Under the Commission proposal, tabled in July, the EU definition of wine should conform to the rules of the International Wine Organisation. It should be made from grapes, not apples or other fruit.

The people of Hesse, passions stoked by politicians who go to the polls in January, started a “Save our Apple Wine!” campaign. Bottles of the misty alcohol were sent to Brussels along with petitions gathered in pubs and wine bars.

Now Roland Koch, the prime minister of Hesse, says that he has been promised an opt-out by Mariann Fischer Boel, the EU Farm Commissioner, and he seems confident that this will win him reelection. He received appropriate assurances from Ms Boel in a conversation on Tuesday, he said yesterday.

The account of the conversation falls a little short of wholehearted support for Ebbelwoi. “The Commissioner made plain that she was impressed by the exceptional and very emotional engagement of people for the apple wine and that she understood its significance for Hesse,” a spokesman for the Hesse government said.

Will she secure an opt-out for the cider, and for the equally sensitive fruit wine of Brandenburg? So far 950 amendments to the Commission proposal have been lodged, not only from the German dissidents, and hearings are scheduled in a fortnight at the Agriculture Committee of the European Parliament. Plans are afoot to send Katja the First, the glamorous Wine Queen of Sachsenhausen, to press the German case.

The fear is that the Ebbelwoi could still fall foul of horse trading among the big wine-producing nations before the final decision is reached next month.

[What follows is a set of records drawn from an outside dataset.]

Zr 3.771 4.997 13.239
Zr 8.939 5.134 13.335
Zr 3.845 10.105 13.315
Zr 8.963 0.046 13.357
O 7.908 3.333 13.898
O 2.888 8.323 13.9
O 7.881 8.334 13.9
O 5.194 6.314 14.344
O 0.098 8.91 14.463
O 5.229 3.779 14.601
O 5.238 8.875 14.585
O 7.885 5.845 15.112
Hf 8.952 2.536 15.613
Hf 3.859 7.486 15.58
Hf 8.911 7.688 15.597
Hf 6.237 10.138 15.946
Hf 6.227 5.024 15.955
O 7.215 8.349 16.497
O 9.846 6.44 17.04
O 9.86 8.963 17.119
O 9.986 3.886 17.17
O 4.816 8.808 17.17

A periodic cell (CHf15O64Zr16, charge +3, atomic moments summing to 0.9 μB), relaxed in r2SCAN:
96
Lattice="-0.0046 0 10.5321 10.0993 0 5.2652 -0.0023 10.1551 5.266" pbc="T T T"
O 2.131 0.713 2.294
Zr 1.12 2.569 2.487
O 2.902 3.233 3.349
O 5.248 1.259 3.863
O 0.241 6.508 3.908
O 0.147 1.315 3.99
O 0.21 3.899 4.046
O 2.807 0.767 4.535
O 2.951 5.67 4.507
O 7.963 0.721 4.573
Hf 3.893 2.585 5.081
Hf 6.235 0.004 5.415
Hf 1.161 5.174 5.371
Hf 1.093 0.052 5.497
O 7.261 3.223 6.015
O 2.258 3.41 6.024
O 2.236 7.252 6.205
O 4.815 1.226 6.41
O 4.923 6.284 6.49
O 9.728 1.4 6.686
O 4.925 3.75 6.713
O 2.271 6.05 7.075
O 7.116 0.628 7.221
O 2.159 0.775 7.207
O 7.272 5.851 7.177
Zr 1.227 2.645 7.671
Zr 6.277 7.63 7.728
Zr 6.262 2.458 7.791
Zr 1.027 7.727 7.904
Zr 8.937 0.05 8.049
Zr 4.015 5.047 8.103
Zr 8.945 5.172 8.087
Zr 3.94 10.114 8.062
O 7.921 3.346 8.624
O 2.862 8.343 8.617
O 8.054 8.333 8.636
O 2.882 3.296 8.663
O 4.922 1.245 9.121
O 5.298 6.332 9.127
O 0.328 1.182 9.163
O 0.188 6.326 9.159
O 0.204 3.753 9.31
O 5.275 8.861 9.296
O 5.276 3.809 9.358
O 0.126 8.929 9.435
C 1.078 0.159 9.591
O 7.739 0.886 9.774
O 2.853 5.809 9.754
O 7.972 5.864 9.884
O 2.255 0.344 9.973
Hf 3.881 7.589 10.325
Hf 3.893 2.645 10.423
Hf 8.905 2.606 10.354
Hf 8.988 7.688 10.482
Hf 6.145 0.015 10.651
Hf 1.167 5.051 10.688
Hf 6.297 5.105 10.716
O 7.255 8.337 11.221
O 2.184 3.254 11.264
O 7.256 3.3 11.28
O 2.284 8.459 11.276
O 4.745 1.239 11.692
O 4.873 6.338 11.712
O 9.831 1.322 11.806
O 9.891 6.35 11.805
O 4.869 3.786 11.913
O 9.959 3.865 11.892
O 4.888 8.861 11.882
O 9.884 8.857 12.014
O 2.194 5.807 12.388
O 7.095 0.679 12.453
O 7.201 5.757 12.492
Zr 1.259 7.596 12.926
Zr 6.239 2.562 13.023
Zr 6.285 7.619 12.978
Zr 3.865 10.046 13.186
Zr 8.776 0.018 13.271
Zr 3.877 5.048 13.304
Zr 8.906 5.048 13.337
O 7.954 3.193 13.894
O 2.93 8.232 13.939
O 7.952 8.277 13.907
O 5.298 6.329 14.412
O 5.284 8.887 14.522
O 5.277 3.801 14.597
O 0.468 9.166 14.693
O 7.932 5.773 15.133
Hf 4.03 7.478 15.539
Hf 8.936 2.528 15.727
Hf 8.867 7.592 15.668
Hf 6.278 5.011 15.995
O 7.257 8.439 16.534
O 9.951 6.393 17.005
O 4.795 8.824 17.126
O 9.914 3.898 17.184
O 9.962 8.926 17.28

A periodic cell (CHf15O64Zr16, charge +4), relaxed in HSE06:
96
Lattice="-0.0046 0 10.5321 10.0993 0 5.2652 -0.0023 10.1551 5.266" pbc="T T T"
O 2.228 0.545 1.747
Zr 1.204 2.53 2.489
O 2.844 3.255 3.316
O 0.143 1.27 3.763
O 5.206 1.289 3.899
O 0.122 6.464 3.857
O 0.223 3.856 3.99
O 2.78 0.78 4.469
Hf 3.818 2.543 5.12
Hf 1.158 5.158 5.395
Hf 6.211 0.05 5.47
O 7.226 3.247 5.986
O 2.169 3.363 5.967
O 2.341 8.752 5.98
O 0.057 9.772 6.074
O 9.697 0.965 6.401
O 4.905 6.309 6.428
O 4.798 1.253 6.473
O 4.862 3.776 6.684
O 2.307 5.879 7.042
O 7.263 5.806 7.128
O 7.126 0.708 7.245
O 2.177 0.763 7.224
Zr 6.208 2.509 7.739
Zr 1.117 2.558 7.697
Zr 6.274 7.568 7.712
Zr 3.902 5.015 8.025
Zr 8.924 5.021 7.986
Zr 1.395 7.352 8.061
Zr 8.772 0.017 8.207
Zr 4.012 10.128 8.178
O 7.923 3.218 8.578
O 2.954 8.408 8.649
O 2.822 3.269 8.668
O 7.954 8.259 8.662
O 5.047 1.229 9.142
O 5.201 6.306 9.106
O 0.125 6.29 9.176
O 0.152 3.816 9.261
O 5.214 3.779 9.318
O 0.169 8.863 9.339
O 5.288 8.883 9.351
O 2.661 5.997 9.617
O 7.864 5.646 9.712
O 7.838 0.783 9.819
O 2.746 0.502 10.133
O 9.71 9.216 10.162
Hf 8.928 2.596 10.335
Hf 3.889 2.552 10.396
Hf 3.92 7.598 10.372
Hf 8.649 7.355 10.458
Hf 1.168 4.969 10.656
Hf 6.194 5.005 10.688
Hf 1.171 10.136 10.721
O 2.238 8.367 11.235
O 2.19 3.222 11.251
O 7.234 3.272 11.27
O 7.251 8.476 11.328
O 9.925 1.296 11.62
O 4.887 6.305 11.731
O 4.827 1.248 11.784
O 10.066 6.657 11.813
O 4.862 3.774 11.928
O 9.875 3.938 11.878
O 4.84 8.854 11.962
O 7.396 6.003 12.223
O 2.225 5.749 12.33
O 7.21 0.735 12.445
Zr 1.288 7.47 12.927
Zr 6.23 2.513 13.023
Zr 6.233 7.635 13.003
Zr 3.884 5.047 13.321
Zr 8.875 5.113 13.332
Zr 3.821 10.083 13.273
O 7.83 3.417 13.901
O 2.828 8.323 13.9
O 7.94 8.341 13.901
O 10.062 1.366 14.178
O 5.223 6.33 14.344
O 5.166 3.805 14.587
O 5.244 8.852 14.589
O 7.734 0.864 15.002
O 2.803 5.879 14.984
O 7.838 5.885 15.025
Hf 8.883 2.502 15.509
Hf 3.951 7.551 15.576
Hf 8.901 7.582 15.68
Hf 6.248 5.007 15.949
Hf 6.178 10.138 16
C 2.384 10.032 16.437
O 7.29 8.411 16.552
O 9.931 6.237 16.973
O 9.904 3.625 17.171
O 4.901 8.852 17.225
O 10.006 8.849 17.381
Zr 8.838 10.139 18.632

A periodic cell (CHf15O64Zr16, charge +3, net moment 1 μB), relaxed in HSE06:
96
Lattice="-0.0046 0 10.5321 10.0993 0 5.2652 -0.0023 10.1551 5.266" pbc="T T T"
O 2.171 0.488 1.728
Zr 1.071 2.576 2.432
O 2.84 3.228 3.323
O 0.125 6.549 3.823
O 0.226 1.317 3.915
O 5.253 1.282 3.889
O 0.196 3.906 4.001
O 2.842 0.722 4.485
O 7.852 0.729 4.539
Hf 3.829 2.54 5.094
Hf 1.198 5.089 5.421
Hf 1.167 0.009 5.457
Hf 6.206 0.03 5.456
O 2.294 8.738 5.915
O 7.245 3.232 5.971
O 2.2 3.348 5.997
O 4.94 6.324 6.415
O 4.804 1.264 6.469
O 9.715 1.37 6.696
O 4.892 3.791 6.68
O 7.287 5.847 7.106
O 2.29 5.964 7.098
O 2.175 0.741 7.21
O 7.116 0.669 7.23
Zr 1.109 2.519 7.741
Zr 6.233 2.513 7.733
Zr 6.291 7.604 7.69
Zr 1.24 7.558 7.837
Zr 3.891 5.044 8.026
Zr 8.952 5.11 7.978
Zr 8.87 0.15 8.156
Zr 4 10.127 8.165
O 2.833 3.227 8.642
O 7.94 3.257 8.564
O 2.912 8.321 8.573
O 8.015 8.311 8.649
O -0.002 1.279 8.953
O 5.054 1.24 9.145
O 0.211 6.332 9.08
O 5.251 6.33 9.068
O 0.157 3.787 9.294
O 5.223 3.79 9.311
O 0.173 8.915 9.31
O 5.257 8.888 9.3
O 7.871 5.679 9.731
O 7.833 0.839 9.806
O 2.864 5.796 9.762
O 2.748 0.506 10.123
Hf 8.917 2.619 10.348
Hf 3.908 7.564 10.336
Hf 3.866 2.586 10.388
Hf 8.674 7.36 10.438
Hf 1.18 5.02 10.631
O 10.027 9.214 10.587
Hf 6.169 0.025 10.694
Hf 6.177 5.04 10.683
O 2.154 3.209 11.241
O 2.23 8.34 11.174
O 7.129 8.361 11.206
O 7.219 3.301 11.262
O 9.87 1.278 11.673
O 4.87 6.321 11.727
O 10.012 6.385 11.73
O 4.788 1.261 11.776
O 9.755 8.868 11.822
O 4.841 3.799 11.913
O 9.898 3.836 11.907
O 4.823 8.867 11.94
O 7.359 5.945 12.282
O 7.158 0.775 12.431
O 2.182 5.732 12.38
Zr 1.295 7.501 12.874
Zr 6.215 2.569 13.016
Zr 6.252 7.638 12.985
Zr 8.801 0.045 13.251
Zr 3.849 5.036 13.324
Zr 8.899 5.062 13.319
Zr 3.847 10.09 13.253
O 7.948 8.383 13.836
O 7.842 3.36 13.896
O 2.844 8.323 13.877
O 5.225 6.332 14.337
O 5.176 3.812 14.578
O 5.251 8.866 14.571
O 2.82 5.868 15.022
O 7.879 5.891 15.011
Hf 8.951 2.416 15.629
Hf 3.974 7.544 15.559
Hf 8.901 7.618 15.594
Hf 6.276 5.001 15.937
C 2.366 10.029 16.409
O 7.327 8.467 16.535
O 9.948 6.355 16.911
O 9.931 3.86 17.168
O 4.895 8.861 17.187
O 10.034 8.909 17.367

A periodic cell (CHf15O64Zr16, charge +2), relaxed in HSE06:
96
Lattice="-0.0046 0 10.5321 10.0993 0 5.2652 -0.0023 10.1551 5.266" pbc="T T T"
O 2.168 0.522 1.714
Zr 1.062 2.578 2.417
O 2.832 3.23 3.317
O 0.143 6.492 3.82
O 0.219 1.295 3.881
O 5.229 1.276 3.872
O 0.185 3.875 4.003
O 2.829 0.723 4.49
O 7.807 0.782 4.526
Hf 3.823 2.535 5.084
Hf 1.18 5.085 5.41
Hf 6.197 0.031 5.457
O 2.37 8.764 5.936
O 7.237 3.242 5.978
O 2.2 3.352 5.992
O 4.933 6.319 6.413
O 4.803 1.265 6.46
O 9.709 1.386 6.669
O 4.881 3.791 6.679
O 7.281 5.847 7.107
O 2.277 5.988 7.073
O 2.177 0.744 7.213
O 7.117 0.677 7.225
Zr 1.109 2.521 7.736
Zr 6.225 2.517 7.736
Zr 6.298 7.6 7.707
Zr 1.183 7.607 7.781
Zr 3.867 5.055 8.015
Zr 8.938 5.124 8.012
Zr 8.894 0.106 8.082
Zr 3.981 10.112 8.157
O 2.831 3.231 8.634
O 7.92 3.277 8.574
O 2.878 8.335 8.58
O 7.999 8.331 8.649
O 5.054 1.246 9.136
O 0.202 6.35 9.066
O 5.232 6.332 9.055
O 0.157 3.806 9.292
O 5.217 3.799 9.311
O 0.151 8.909 9.334
O 5.241 8.885 9.313
O 7.868 5.733 9.74
O 7.838 0.818 9.784
O 2.857 5.788 9.759
O 2.74 0.528 10.105
Hf 8.909 2.583 10.337
Hf 3.883 7.563 10.329
Hf 3.871 2.596 10.386
Hf 8.743 7.471 10.469
O 10.044 9.057 10.499
Hf 1.164 5.041 10.631
Hf 6.192 0.02 10.691
Hf 6.203 5.053 10.671
Hf 1.156 10.152 10.724
O 2.155 3.229 11.235
O 7.218 3.289 11.247
O 2.219 8.336 11.188
O 7.132 8.37 11.229
O 9.879 1.268 11.666
O 4.862 6.322 11.71
O 9.974 6.334 11.734
O 4.795 1.254 11.76
O 4.845 3.793 11.917
O 9.895 3.814 11.908
O 9.858 8.849 11.918
O 4.812 8.869 11.945
O 7.302 5.9 12.333
O 7.182 0.773 12.426
O 2.187 5.745 12.374
Zr 1.284 7.506 12.906
Zr 6.221 2.56 13.013
Zr 6.237 7.629 12.986
Zr 8.815 0.045 13.302
Zr 3.85 5.033 13.312
Zr 8.9 5.067 13.307
Zr 3.842 10.093 13.259
O 7.924 8.354 13.843
O 7.838 3.361 13.889
O 2.849 8.324 13.884
O 10.093 1.312 14.223
O 5.217 6.327 14.338
O 5.173 3.807 14.579
O 5.243 8.865 14.584
O 2.815 5.863 15.014
O 7.886 5.869 15.026
Hf 8.941 2.438 15.62
Hf 3.968 7.539 15.569
Hf 8.89 7.607 15.59
Hf 6.27 5.001 15.938
C 2.373 10.05 16.399
O 7.324 8.455 16.534
O 9.944 6.37 16.919
O 9.924 3.874 17.17
O 4.92 8.856 17.21
O 10.045 8.919 17.414

A periodic cell (CHf15O64Zr16), relaxed in HSE06:
96
Lattice="-0.0046 0 10.5321 10.0993 0 5.2652 -0.0023 10.1551 5.266" pbc="T T T"
O 2.179 0.502 1.709
Zr 1.062 2.589 2.433
O 2.842 3.226 3.323
O 0.228 1.264 3.857
O 5.27 1.266 3.882
O 0.198 6.333 3.873
O 0.167 3.803 4.038
O 2.848 0.743 4.487
O 2.847 5.833 4.54
O 7.901 0.723 4.582
Hf 3.851 2.546 5.089
Hf 1.157 0.014 5.422
Hf 1.161 5.081 5.432
O 2.289 8.75 5.883
O 7.222 3.223 5.985
O 2.209 3.325 5.992
O 4.89 6.305 6.42
O 4.82 1.247 6.457
O 9.75 1.4 6.651
O 4.867 3.781 6.7
O 2.219 5.947 7.114
O 2.17 0.71 7.24
O 7.133 0.666 7.235
O 7.226 5.796 7.174
Zr 6.212 2.504 7.744
Zr 1.134 2.551 7.749
Zr 6.248 7.589 7.721
Zr 1.09 7.661 7.762
Zr 8.955 0.018 7.998
Zr 3.837 5.069 8.028
Zr 8.9 5.116 8.089
Zr 3.984 10.11 8.174
O 2.855 3.228 8.65
O 7.891 3.288 8.61
O 2.846 8.354 8.591
O 7.851 8.36 8.626
O 0.02 1.4 8.98
O 5.052 1.26 9.139
O 5.19 6.337 9.07
O 0.169 6.391 9.117
O 5.226 3.815 9.336
O 0.177 3.861 9.327
O 0.171 8.916 9.313
O 5.203 8.877 9.341
O 7.865 0.776 9.793
O 2.833 5.794 9.796
O 7.9 5.852 9.817
O 2.744 0.529 10.098
Hf 8.901 2.529 10.348
Hf 3.89 2.62 10.413
Hf 3.827 7.574 10.355
Hf 8.991 7.7 10.352
Hf 6.226 0.009 10.716
Hf 1.141 5.109 10.715
Hf 6.244 5.094 10.681
Hf 6.243 10.15 10.724
O 7.229 3.281 11.239
O 2.19 8.378 11.241
O 7.233 8.35 11.234
O 2.162 3.266 11.258
O 9.935 1.292 11.683
O 4.856 6.334 11.7
O 9.931 6.349 11.731
O 4.805 1.26 11.768
O 4.853 3.804 11.933
O 9.902 3.825 11.94
O 4.855 8.866 11.939
O 9.849 8.809 11.995
O 7.207 0.745 12.444
O 2.163 5.796 12.44
O 7.214 5.791 12.448
Zr 6.246 2.546 13.001
Zr 6.267 7.614 12.972
Zr 1.129 7.674 13.019
Zr 3.819 5.063 13.311
Zr 8.902 5.086 13.34
Zr 3.859 10.071 13.261
O 2.915 8.278 13.849
O 7.867 3.321 13.9
O 7.904 8.32 13.889
O 5.217 6.343 14.349
O 0.128 8.839 14.438
O 5.188 3.807 14.593
O 5.249 8.883 14.58
O 7.905 5.824 15.098
Hf 8.961 2.475 15.633
Hf 3.967 7.551 15.556
Hf 8.898 7.651 15.626
Hf 6.26 5.01 15.958
C 2.355 10.038 16.379
O 7.219 8.374 16.503
O 9.896 6.401 17.021
O 9.891 8.927 17.139
O 9.912 3.893 17.207
O 4.859 8.861 17.214
Zr 8.953 10.151 18.618

A periodic cell (CHf15O64Zr16, charge -1, net moment 1 μB), relaxed in HSE06:
96
Lattice="-0.0046 0 10.5321 10.0993 0 5.2652 -0.0023 10.1551 5.266" pbc="T T T"
O 2.091 0.579 1.825
Zr 1.074 2.551 2.411
O 2.83 3.247 3.327
O 5.248 1.267 3.845
O 0.211 1.266 3.857
O 0.194 6.328 3.863
O 0.162 3.8 4.043
O 2.842 0.75 4.519
O 2.844 5.842 4.545
O 7.878 0.732 4.568
Hf 3.847 2.527 5.071
Hf 1.17 0.016 5.414
Hf 1.165 5.072 5.423
O 7.224 3.231 5.972
O 2.208 3.317 5.991
O 2.329 8.729 5.971
O 4.819 1.251 6.448
O 4.881 6.298 6.427
O 9.698 1.411 6.648
O 4.869 3.782 6.695
O 2.214 5.926 7.12
O 7.122 0.656 7.223
O 7.229 5.785 7.169
O 2.166 0.704 7.261
Zr 1.137 2.545 7.75
Zr 6.213 2.501 7.73
Zr 6.254 7.583 7.735
Zr 1.098 7.672 7.727
Zr 8.944 0.021 7.989
Zr 3.842 5.061 8.03
Zr 8.906 5.102 8.082
Zr 3.92 10.103 8.069
O 2.861 3.215 8.641
O 7.894 3.28 8.602
O 2.836 8.336 8.597
O 7.851 8.367 8.631
O 0.014 1.4 8.981
O 5.095 1.262 9.117
O 5.193 6.328 9.073
O 0.175 6.391 9.104
O 5.23 3.807 9.332
O 0.183 3.861 9.325
O 0.179 8.917 9.302
O 5.191 8.869 9.337
O 7.875 0.77 9.787
O 2.84 5.788 9.798
O 7.894 5.849 9.808
O 2.849 0.566 10.183
Hf 8.905 2.529 10.347
Hf 3.833 7.59 10.348
Hf 3.89 2.588 10.408
Hf 8.982 7.697 10.35
Hf 1.151 5.106 10.712
Hf 6.239 5.089 10.68
Hf 6.212 10.146 10.695
O 7.235 3.29 11.232
O 7.214 8.343 11.222
O 2.188 8.372 11.242
O 2.174 3.272 11.253
O 4.87 1.276 11.746
O 9.944 1.292 11.678
O 4.856 6.338 11.701
O 9.932 6.343 11.716
O 4.854 3.805 11.939
O 9.906 3.824 11.943
O 9.824 8.805 11.986
O 4.841 8.875 11.953
O 7.24 0.749 12.431
O 2.168 5.808 12.441
O 7.218 5.797 12.443
Zr 6.242 2.536 13.002
Zr 6.256 7.619 12.97
Zr 1.131 7.678 13.02
Zr 3.824 5.068 13.315
Zr 8.905 5.089 13.336
Zr 3.852 10.083 13.302
O 7.872 3.327 13.889
O 2.904 8.291 13.874
O 7.897 8.319 13.888
O 5.219 6.343 14.352
O 0.125 8.832 14.439
O 5.191 3.807 14.589
O 5.25 8.878 14.591
O 7.909 5.822 15.097
Hf 8.949 2.479 15.62
Hf 3.946 7.573 15.586
Hf 8.915 7.648 15.614
Hf 6.251 5.018 15.952
Hf 6.245 10.152 15.98
O 7.255 8.368 16.507
C 2.557 10.062 16.554
O 9.9 6.396 17.013
O 9.897 8.925 17.139
O 9.923 3.888 17.202
O 4.931 8.83 17.213
Zr 8.957 10.149 18.615

A periodic cell (CHf15O64Zr16, charge -2), relaxed in HSE06:
96
Lattice="-0.0046 0 10.5321 10.0993 0 5.2652 -0.0023 10.1551 5.266" pbc="T T T"
O 2.372 0.204 1.468
Zr 1.047 2.678 2.443
O 2.896 3.109 3.238
O 0.257 1.317 3.848
O 5.277 1.274 3.857
O 0.168 6.388 3.893
O 0.189 3.881 4.028
O 2.856 0.683 4.458
O 2.943 5.564 4.541
O 7.916 0.735 4.591
Hf 3.839 2.553 5.045
Hf 1.156 0.041 5.422
Hf 6.253 0 5.449
Hf 1.206 5.206 5.506
O 2.153 3.211 5.909
O 1.899 7.378 5.866
O 7.218 3.271 5.952
O 4.826 1.266 6.436
O 4.77 6.336 6.493
O 9.802 1.443 6.648
O 4.848 3.8 6.668
O 2.166 0.705 7.21
O 7.165 0.713 7.211
O 7.173 5.803 7.18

The election is important for Mr Koch. He has long been touted as a possible Christian Democrat replacement for Angela Merkel, should her grand coalition Government with the Social Democrats collapse.

Mr Koch has always favoured a more business-friendly, tax-cutting alliance with the liberal Free Democrats. To stay in the national political marketplace, however, he needs a resounding victory in January in Hesse.